As a good administrator, with an MBA from the IU Kelley School of Business, he already has announced his intention to roll out a new strategic plan for the Chamber. If it already has such a plan, it is necessarily obsolete when new management comes on board.
Huber has a tough assignment. His predecessor, Scott Miller, welded together three wings to fly the Chamber to new heights. One wing is designed to bring new businesses to Indianapolis; another is to work on the same task, but with a regional orientation.
The third wing, the Business Ownership Initiative (BOI), exists to help new and expanding small businesses understand how to function better in today’s complex economic environment. In the interest of full disclosure, I am a member of the BOI Board.
On top of this configuration of functions, the Chamber is supposed to be what chambers have been for more than 100 years: a spokesman for the business community and an organizer of civic efforts for the benefit of the wider community.

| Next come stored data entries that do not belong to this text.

Simulation summary

Q: What does rev-vdW-DF2 give for the reaction CH3N(a) → CH3(a) + N(a) on IrSi(011), Si termination, b < a < c axis convention (remark: not checked against measurements)?
A: The ΔE_rxn (species adsorbed separately) is 0.12 eV.

Q: What does r2SCAN ΔSCF give for an O atom (bonded to 4 Hf at 2.04 to 2.83 Å; 2.6 Å from the defect's centre; 4.5 Å into the amorphous HfO2 from the electrode's outer plane) at an O vacancy (4.3 Å into the amorphous HfO2 from the electrode's outer plane) in a stack of amorphous HfO2 capacitor with TiN(001) electrodes (remark: atoms' shifts narrowly missed their lab check; one small model of the interface; the stack has a lower, rebuilt form)?
A: The ΔEB(O 1s) relative to the same atom in the defect-free system is 0.05 eV.

Task: estimate the ωB97M-V/SMD//B3LYP-D4 with 12 explicit outer waters and a learned potential's vibrations result for the aqueous conversion of [Ta(C2H3O2)(OH)5]⁻ (octahedral, singlet, ligand bound by 1 carboxyl O) to [Ta(C2H3O2)(OH)5]⁻ (pentagonal bipyramidal, singlet, ligand bound by 2 carboxyl O) (ligand, in any protonation state: acetate) (remark: not checked against measurements; unsure by about 10 kJ/mol).
Answer: ΔG° at 25 °C 30.0 kJ mol⁻¹

Q: What does r2SCAN give for interstitial O in amorphous In-Ga oxide (In:Ga = 1:2) (charge -2, as an oxide ion, with O bonded to Ga at 1.94 Å, Ga at 1.95 Å, In at 2.08 Å) (remark: a learned potential made the glass)?
A: The ω_max of the defect (harmonic, host fixed) is 568 cm⁻¹ and the q_Bader of that O is -1.28 e.

Q: What does r2SCAN+rVV10 give for a freestanding ZrO2 thin film with (111) surfaces and 5 cation layers derived from the cubic P-43m structure (H2O coverage of 2 per 45 Å² on each side) (remark: not checked against measurements; the film left that phase as it relaxed, and what it became depends on the search; sensitive to the arrangement of H)?
A: The average M–O_3c bond length at the lower-vacuum-level surface is 2.16 Å, the mean Bader charge on O atoms coordinated by 3 cations on the lower-vacuum-level face is -1.33 e, the average M–O_4c bond length at the lower-vacuum-level surface is 2.25 Å, the mean Bader charge on O atoms coordinated by 4 cations on the lower-vacuum-level face is -1.35 e, the avg. bond length of OH bound to 1 cation (lower-E_vac face) is 2.05 Å and the mean net charge per OH from Bader analysis (bound to 1 cation, lower-vacuum-level face) is -0.67 e.

Q: What does r2SCAN+rVV10 give for Si(nPr)(OMe)3 adsorbed on Ru(0001), with a full layer of H in fcc hollows (0.63 intact molecules per nm²) (remark: not checked against measurements)?
A: The adsorption energy, defined as E(adsorbate/surface) − E(surface) − E(free adsorbate) is -0.84 eV.

Q: What does PBEsol ΔSCF on r2SCAN+rVV10 geometries give for an O atom (bonded to C and Al, and to 2 Mo of the surface) of intact adsorbed AlMe2(OiPr) on bare Mo(110) surface (adsorbed at a surface density of 0.89 × 10¹⁴ per cm²) (remark: not checked against measurements; at best metastable, as a reacted form is lower)?
A: The core-level O 1s binding-energy shift (relative to O bonded to C and Al in gaseous AlMe2(OiPr), after adding the adsorbate-free surface's work function) is 0.05 eV.

Task: estimate the harmonic transition-state theory on RPBE//rev-vdW-DF2 result for the decomposition of an adsorbed EtCp ligand to adsorbed cyclo[C(CHCH3)CHCHCHCH] and adsorbed H on Ir(111).
Answer: base-10 logarithm of the forward reaction rate constant in s⁻¹ at 200 °C 8.1, base-10 logarithm of the forward reaction rate constant in s⁻¹ at 300 °C 9.0, base-10 logarithm of the forward reaction rate constant in s⁻¹ at 400 °C 9.7 and log10 of the reverse reaction rate per site in s⁻¹ at unit coverages and 300 °C 5.1

Q: What does HSE06-D3//r2SCAN+rVV10 give for RuCpEt(CO)2 adsorbed on amorphous SiO2 with 4.1 Si-CH3 per nm² (0.69 intact molecules per nm²) (remark: not checked against measurements; one small patch, and a learned potential made the glass)?
A: The adsorption energy, defined as E(adsorbate/surface) − E(surface) − E(free adsorbate) is -0.70 eV.

Q: What does r2SCAN+rVV10 give for the reaction Si-N + CH3OH → Si-OCH3 + H-N of one molecule with one Si-N bond in hydrogenated amorphous silicon carbonitride (a-SiCN:H, 39 at.% H, Si36N22C28H54 cell) (for one typical Si–N bond of length 1.72 Å, Si bound to 2 N and 2 C, departing N bound to 3 Si, Si–N–Si angles of 113° and 121° to this bond) (remark: the glass is a bond-switching model)?
A: The ZPE correction to the energy of the unreacted molecule next to the bond (relative to the free gas and bare glass) is 0.02 eV.

Q: What does scalar-relativistic MP2 give for a free pair of neutral scandium and rhodium atoms (most stable electronic state found within the spin-unrestricted approach) (remark: unlike r2SCAN's)?
A: The difference between the numbers of majority- and minority-spin electrons at 0.45 Å is 2 and the difference between the numbers of majority- and minority-spin electrons at 0.5 Å is 2.

Q: What does r2SCAN+rVV10 give for a 6-atom Ti cluster on Cu(111) (lowest flat-lying form)?
A: The shortest intracluster Ti–Ti distance is 2.40 Å, the shortest distance to a surface Cu atom is 2.40 Å, the net Bader charge of the cluster is 3.36 e, the μ_spin(cluster), Hirshfeld is 1.9 Bohr magnetons and the adhesion energy relative to the free cluster frozen in its supported geometry (positive = bound) is 13.38 eV.

Q: What does PBEsol give for the Cl_{i} defect in Al5Mo (R-3c) (remark: not checked against measurements)?
A: The defect formation energy relative to the lowest-energy Cl site at the Al-rich limit where a native defect becomes spontaneous is 2.57 eV, the defect formation energy relative to the lowest-energy Cl site at the Mo-rich limit where a native defect becomes spontaneous is 2.09 eV and the formation energy relative to the most stable Cl site, at the midpoint of the chemical potential range is 1.83 eV.

Task: estimate the LAK on r2SCAN geometries result for a Zn atom (bonded to 4 O; 3.37 Å from the defect) at interstitial H (charge +1; as a hydroxyl; nearest metals Zn at 2.3 Å, Zn at 2.4 Å, Zn at 2.4 Å, Zn at 2.6 Å and Zn at 2.7 Å) in a-In–Ga–Zn–O with cation ratio In:Ga:Zn = 1:1:4 (remark: such values missed their lab check; a learned potential made the glass; includes a lasting rearrangement of the glass).
Answer: ⁶⁷Zn C_Q 43.3 MHz

Q: What does a mean-field microkinetic model on r2SCAN+rVV10//rev-vdW-DF2 (worse than guessing on published processes) give for thermal ALD of RhSi on Si-terminated MnP-type RhSi(011) (b < a < c) using RhH(PF3)4 followed by Si2H6 (doses: 10 Pa for 2 s then 100 Pa for 10 s, with 5 s purges) (remark: this model missed its lab check; growth from the precursor alone may be false; no growth of RhSi, with solid SiP favoured; that may be false, as this functional puts deposition too far uphill; not yet steady)?
A: The net GPC (Rh, 300 °C) is 0.096 atoms/nm² and the net GPC (Si, 300 °C) is 0.13 atoms/nm².

Task: estimate the r2SCAN+rVV10//rev-vdW-DF2 result for the surface reaction cyclo[C(CHC)CCHCHCH](ads) → cyclo[C(CHC)CCCHCH](ads) + H(ads) on Rh(211) (remark: the same calculation in rev-vdW-DF2 missed its lab check; the slab's lower magnetic state isn't used).
Answer: activation energy from the adsorbed reactant 0.73 eV

Q: What does LAK + Boltzmann transport with a constant mean free path give for IrSn2 (Fm-3m) (r2SCAN structure) (remark: not checked against measurements)?
A: The [ρ(B) − ρ(0)]/ρ(0) (orbital, B ⊥ J, mean of three axes, Bλ = 100 T nm) is 1.1 %, the [ρ(B) − ρ(0)]/ρ(0) (orbital, B ⊥ J, mean of three axes, Bλ = 1000 T nm) is 20 %, the orbital LMR at B × MFP = 100 T nm (mean of three axes) is 0.72 % and the orbital LMR at B × MFP = 1000 T nm (mean of three axes) is 14 %.

Task: estimate the rev-vdW-DF2 result for TiF3* dissociation to TiF2* + F* on the TiN(100) surface exposing both N and Ti (remark: this method missed its lab check).
Answer: activation energy from the adsorbed reactant 1.39 eV

Q: What does HSE06 give for O-site vacancy in 2:1 Ga:Zn amorphous oxide (cation atomic ratio) (avg. of 10 O sites, NN = 3 Ga) (remark: a learned potential made the glass; probably too shallow; leaves out levels buried in the valence band)?
A: The filled KS defect level vs. CBM, q = 0 is -2.32 eV.

Task: estimate the r2SCAN + harmonic transition-state theory result for a Si₂Ge≡Ge• centre near the SiO2/relaxed Si0.25Ge0.75(001) interface (0.9 Å into the Si0.25Ge0.75 from interface 1, total charge +1, reaction: Ge-H + H in a bond of the channel → bare Ge + H2) (remark: one path at one site in one model; only H's modes are counted; no tunnelling; the same calculation in HSE06 missed its lab check).
Answer: kf,H/kf,D at 125 °C 3.1, kf,H/kf,D at 400 °C 2.0, kr,H/kr,D at 125 °C 4.1 and kr,H/kr,D at 400 °C 2.7

Task: estimate the HSE06 result for the B_{Sb} defect in zinc-blende indium antimonide (Δμi = 0 for all elements, relative to the elemental phases) (remark: an unsure finite-size correction; not checked against measurements).
Answer: formation energy for EF in the middle of the band gap 3.06 eV, equilibrium charge state for a mid-gap Fermi level -2 e and charge-state -2 formation energy (EF at the VB maximum) 3.43 eV

Q: What does r2SCAN+rVV10 give for Sn_4 cluster on the clean GaN(10-10) surface (lowest in energy among the flat-lying isomers)?
A: The shortest intracluster Sn–Sn distance is 2.99 Å, the shortest distance to a surface N atom is 2.21 Å, the net Bader charge of the cluster is 1.56 e, the μ_spin(cluster), Hirshfeld is 0.0 Bohr magnetons and the adhesion energy relative to the free cluster frozen in its supported geometry (positive = bound) is 8.70 eV.

Task: estimate the HSE06 on r2SCAN geometries result for slip by 1/3[-12-10] on (10-10) in InN (P63mc) (between atomic planes 2.05 Å apart) (remark: not checked against measurements; the cell has little or no gap).
Answer: unstable stacking fault energy γ_usf with relaxation only normal to the slip plane 1637 mJ/m²

Q: What does PBEsol ΔSCF on r2SCAN+rVV10 geometries give for an O atom (in CH3O2S; bonded to S, and to Co of the surface) of reacted MeSO3H (split into CH3O2S (on Co) and OH (on Co)) on bare Co(0001) surface (adsorbed at a surface density of 1.19 × 10¹⁴ per cm²) (remark: its lab check passed, but had no case like this; other products may be lower)?
A: The O 1s binding energy (referenced to the Fermi level, calibrated to one measured line) is 530.98 eV.

Q: What does HSE06 on r2SCAN geometries give for a Zn atom (bonded to 4 O; to 5 O without the defect; 2.22 Å from the defect) at an O vacancy holding one H (charge +1; as H on metal; the missing O was bonded to 1 In and 3 Zn; nearest metals In at 2.0 Å, Zn at 2.1 Å, Zn at 2.2 Å, Zn at 2.7 Å and Zn at 3.2 Å) in a-In–Ga–Zn–O with cation ratio In:Ga:Zn = 3:1:1 (remark: such values missed their lab check; a learned potential made the glass)?
A: The ⁶⁷Zn C_Q is 27.9 MHz.

Task: estimate the harmonic transition-state theory on rev-vdW-DF2 result for the reaction CN* → C* + N* on Si-terminated hexagonal MoSi2(10-11) (remark: this method missed its lab check on barriers; a much lower path may exist).
Answer: log10 of the reverse reaction rate per site in s⁻¹ at unit coverages and 300 °C -4.3

Q: What does r2SCAN with HSE06 band edges give for the Pd_{Ge} defect in α-germanium (Δμi = 0 for all elements, relative to the elemental phases) (remark: an unsure finite-size correction; not checked against measurements)?
A: The formation energy for EF in the middle of the band gap is 0.83 eV and the equilibrium charge state for a mid-gap Fermi level is 0.00 e.

Task: estimate the scalar-relativistic MP2 result for an isolated pair of neutral P and Ba atoms (lowest electronic state found, relative to the separate atoms) (remark: not checked against measurements; less sure, as one determinant describes the pair poorly).
Answer: pair interaction energy at an interatomic distance of 1.6 Å 15.12 eV

Task: estimate the r2SCAN result for a Ga atom (bonded to 5 O; 3.46 Å from the defect) at interstitial H (charge +1; as a hydroxyl; nearest metals Ga at 2.3 Å, Ga at 2.6 Å, Ga at 2.6 Å, Ga at 2.7 Å and Ga at 2.9 Å) in amorphous InGaO_x (In/Ga = 1/5) (remark: not checked against measurements; a learned potential made the glass; without the cell's charged background, about 0.2 eV higher per unit of positive charge; with the core hole its sign may differ).
Answer: Ga 1s binding energy shift in the initial-state approximation, relative to the Ga mean in the pristine film 0.04 eV and initial-state gallium 1s core-electron binding energy minus that of the same atom without the defect -0.01 eV

Task: estimate the optB88-vdW//r2SCAN+rVV10 result for the reaction Ru(tmm)(CO)3 → Ru(tmm)(CO)2* + CO* (Ru(tmm)(CO)3 = tricarbonyl(trimethylenemethane)ruthenium) at a full inhibitor layer of trimethoxy(propyl)silane (bound by Si(nPr)(OMe)3 → SiC5H13O2* + CH2O* + ½ H2; 2.0 per nm²) on pristine W(110) (1.48 nm² supercell) (remark: not checked against measurements; a spectator ligand has slipped on or left its metal; other bonds change too; the inhibitors move aside, over an unknown barrier).
Answer: reaction energy with the products still adsorbed, referenced to the separated reactants 0.08 eV

Q: What does r2SCAN+rVV10//rev-vdW-DF2 give for CCN* dissociation to C2* + N* on the Al3Sc(111) surface exposing both Al and Sc (remark: not checked against measurements; the surface itself rearranges)?
A: The ΔE_rxn (species adsorbed separately) is -0.41 eV.

Task: estimate the HSE06 result for N on O's site in amorphous In-Ga oxide (In:Ga = 3:1) (at an O site originally bonded to Ga at 1.93 Å, In at 2.14 Å, In at 2.16 Å, In at 2.27 Å) (remark: a learned potential made the glass; not checked against measurements, and a related check on crystals missed; one site in one model).
Answer: transition level ε(1+/1-) measured from the VBM 1.69 eV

The Indianapolis Chamber, in recent decades, has been a progressive voice in Indiana. Blessed with a strong market position, Indianapolis has been able to work on programs that are beneficial beyond its borders.
However, the rest of the state often sees Indianapolis as a greedy octopus, reaching out in all directions to dominate its neighbors. One task for the local chamber, therefore, is to demonstrate real regional interest and a generous understanding of the many smaller communities of the state.
This is not easy to do when the rest of the state is fundamentally hostile to the leading growth center of the state. That hostility is consistent with the long-term anti-urban bias Hoosiers have exhibited and with the contemporary competitive atmosphere concerning economic development.
The absence of a state policy on economic development addressing geographic competition is a handicap. Perhaps, Michael Huber has some friends in the Pence administration that can help.
Clearly, Huber must satisfy the traditional expectations of a chamber executive. In addition, he needs to navigate a vessel with three flapping wings and set an example for other chambers statewide caught in similar circumstances.